## EXERCISE AIM
Use the company tax note below to answer these:
(a) How many shares of its Class A Common Stock did the Company repurchase during the year ended December 31, 2025?
(b) On what date was the One Big Beautiful Bill Act enacted?
(c) What did the Act do to the Company's cash taxes paid for the year ended December 31, 2025?

━━━ TEXT BLOCK ━━━

The Company is asserting permanent reinvestment of all accumulated undistributed earnings of its foreign subsidiaries as of December 31, 2025. Due to the timing and circumstances of repatriation of such earnings, if any, it is not practicable to determine the unrecognized deferred tax liability relating to such amounts.
During the year ended December 31, 2025, the Company repurchased 5,294,598 shares of its Class A Common Stock. However, there was no excise tax as of December 31, 2025 because the stock issuances were in excess of repurchases.
Recent U.S. Tax Legislation
On July 4, 2025, the U.S. enacted the One Big Beautiful Bill Act (“the Act”) that includes several U.S. corporate tax provisions, including 100% bonus depreciation on qualified property and the current deductibility of domestic research and experimental expenditures. The provisions of the Act did not have a material impact on the Company’s tax expense or effective tax rate. The Act lowered the Company’s cash taxes paid for the year ended December 31, 2025, permitting the Company to accelerate the aforementioned deductions.

━━━ RECORDS ━━━

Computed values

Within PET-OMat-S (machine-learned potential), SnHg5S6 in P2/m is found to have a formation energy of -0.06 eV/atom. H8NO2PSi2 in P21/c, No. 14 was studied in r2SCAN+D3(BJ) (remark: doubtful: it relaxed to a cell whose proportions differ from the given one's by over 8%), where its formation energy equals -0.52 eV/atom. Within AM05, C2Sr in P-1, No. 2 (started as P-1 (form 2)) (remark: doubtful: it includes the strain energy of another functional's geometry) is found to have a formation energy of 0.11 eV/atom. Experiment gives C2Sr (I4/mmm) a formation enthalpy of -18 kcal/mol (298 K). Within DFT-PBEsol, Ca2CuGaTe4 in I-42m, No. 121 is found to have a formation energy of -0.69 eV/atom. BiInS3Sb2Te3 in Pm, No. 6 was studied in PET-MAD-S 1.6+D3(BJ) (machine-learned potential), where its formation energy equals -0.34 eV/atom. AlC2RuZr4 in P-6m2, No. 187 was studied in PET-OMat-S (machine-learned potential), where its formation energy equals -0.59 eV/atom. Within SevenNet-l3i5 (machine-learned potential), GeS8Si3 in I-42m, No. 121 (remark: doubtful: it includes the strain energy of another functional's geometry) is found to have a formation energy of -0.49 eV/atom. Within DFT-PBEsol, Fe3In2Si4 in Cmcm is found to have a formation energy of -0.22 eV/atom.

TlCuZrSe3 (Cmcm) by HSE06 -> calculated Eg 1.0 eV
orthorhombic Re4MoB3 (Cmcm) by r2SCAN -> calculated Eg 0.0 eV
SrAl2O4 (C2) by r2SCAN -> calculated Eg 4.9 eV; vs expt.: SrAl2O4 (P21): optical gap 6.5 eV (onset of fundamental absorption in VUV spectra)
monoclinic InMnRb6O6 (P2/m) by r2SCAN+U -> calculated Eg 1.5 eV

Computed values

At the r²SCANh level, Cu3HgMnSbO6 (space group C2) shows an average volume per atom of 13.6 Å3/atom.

━━━

## FINISHED EXERCISE
(a) 5,294,598 shares
(b) July 4, 2025
(c) It lowered them.